Charles Coote, 1st Earl of Mountrath


Charles Coote, 1st Earl of Mountrath was an Anglo-Irish peer, the son of Sir Charles Coote, 1st Baronet, and Dorothea Cuffe, the former being an English veteran of the Battle of Kinsale who subsequently settled in Ireland.

Irish Rebellion and Civil War

The younger Coote became an MP for Leitrim in the Irish Parliament between 1634 and 1635 and again in 1640, a year before the outbreak of the Irish rebellion of 1641. The elder Charles Coote was active in the suppression of the Irish insurgents in 1642, launching attacks on Clontarf and County Wicklow in late 1641 in which many civilians died; he was killed in action defending Trim in May 1642.
After the death of his father, Charles Coote also led some of the King's forces under Ormonde against the Confederate army, but was captured defending a stronghold in the Curragh of Kildare by an Irish army led by Castlehaven.

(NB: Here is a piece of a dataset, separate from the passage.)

Calculated results with some random noise added

crystal, case, functional, result
beta-gallium(III) oxide, Zr_{Ga}–Sn_{Ga}, approximate HSE06, E_bind for Sn_{Ga}⁺ + Zr_{Ga}⁺ -> (Sn_{Ga}–Zr_{Ga})²⁺ (> 0 is attractive) -0.25 eV
α-aluminum oxide, H_{i}–Hf_{Al}, approximate HSE06, E_bind for Hf_{Al}⁺ + H_{i}⁻ -> (Hf_{Al}–H_{i})⁰ (> 0 is attractive) 2.31 eV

He was released during the 1643 cessation of arms.
At this time Coote travelled to England with a number of Protestants to agitate for harsh anti-Catholic measures and an end to the cessation. In Dublin Archbishop Ussher condemned the extremism of Coote and his fellows, but Coote was unbending. The King, however, ignored these demands and so Coote joined the Parliamentarians. Coote was appointed commander of Connacht by the Parliamentarians in 1645. Operating from west Ulster, he temporarily overran the north-west of the province over the next two years.

The Cromwellian Conquest

The execution of Charles I in 1649 led local Protestant and Scottish forces in Ulster to join the Duke of Ormond's royalist coalition, thus isolating Coote. He defended Derry against a protracted siege, with the unlikely assistance of the Irish Confederate Ulster army under Owen Roe O'Neill. After the New Model Army under Cromwell captured Drogheda, a force of several thousand Parliamentarians under Robert Venables headed north into Ulster, where Coote joined Venables to destroy the Scottish Ulster Royalists at the Battle of Lisnagarvey. By early 1650, however, the Irish Ulster army became active once more, and Coote was again forced onto the defensive. After being reinforced, he advanced on the Irish army at Scarrifholis and routed them, killing over 2,000 soldiers and taking no prisoners. After this, Coote's army attempted to take the formidable fortress of Charlemont, which was defended by the remnants of the Ulster army, but his soldiers suffered heavy casualties before the stronghold surrendered. Having largely cleared Ulster, in June 1651 he advanced on Athlone from the North-West, evading a blocking force. Through this movement the town was gained; the town contained a stone bridge over the Shannon and this action thus opened up Connacht to the Parliamentarian army for the first time. He besieged Galway in the winter of 1651 and it surrendered in April 1652.
Coote inherited the substantial plantation lands of his father in the midlands of Ireland.

Restoration

In December 1659, Coote took part in a coup against the government, seizing Dublin Castle. In February 1660 he sent a representative to Charles II, inviting him to make an attempt on Ireland. Coote was a central figure in the Convention Parliament. Following the Restoration, Charles II ennobled him Earl of Mountrath in 1660 as a reward for his support.
In the remaining months of his life, he was one of the three most powerful men in Ireland, as the King appointed him Lord Justice of Ireland, together with Roger Boyle, 1st Earl of Orrery and Sir Maurice Eustace. Pending the appointment of the Duke of Ormond as Lord Lieutenant of Ireland, the Lords Justices acted as the interim government. However, deep divisions among the three men, particularly on the question of whether dispossessed Roman Catholics should be allowed to recover their lands, seriously weakened the effectiveness of the regime.
He built Rush Hall near Mountrath, which was the family's main residence for several generations.
Coote died of smallpox in 1661 and was buried in Christchurch Cathedral, Dublin.

Family

He married firstly Mary Rushe, daughter of Sir Francis Rushe and secondly Jane Hannay, daughter of Sir Robert Hannay and had issue by both wives, including Charles who succeeded as 2nd Earl. His widow, Jane, quickly remarried Sir Robert Reading, 1st Baronet, and had further issue.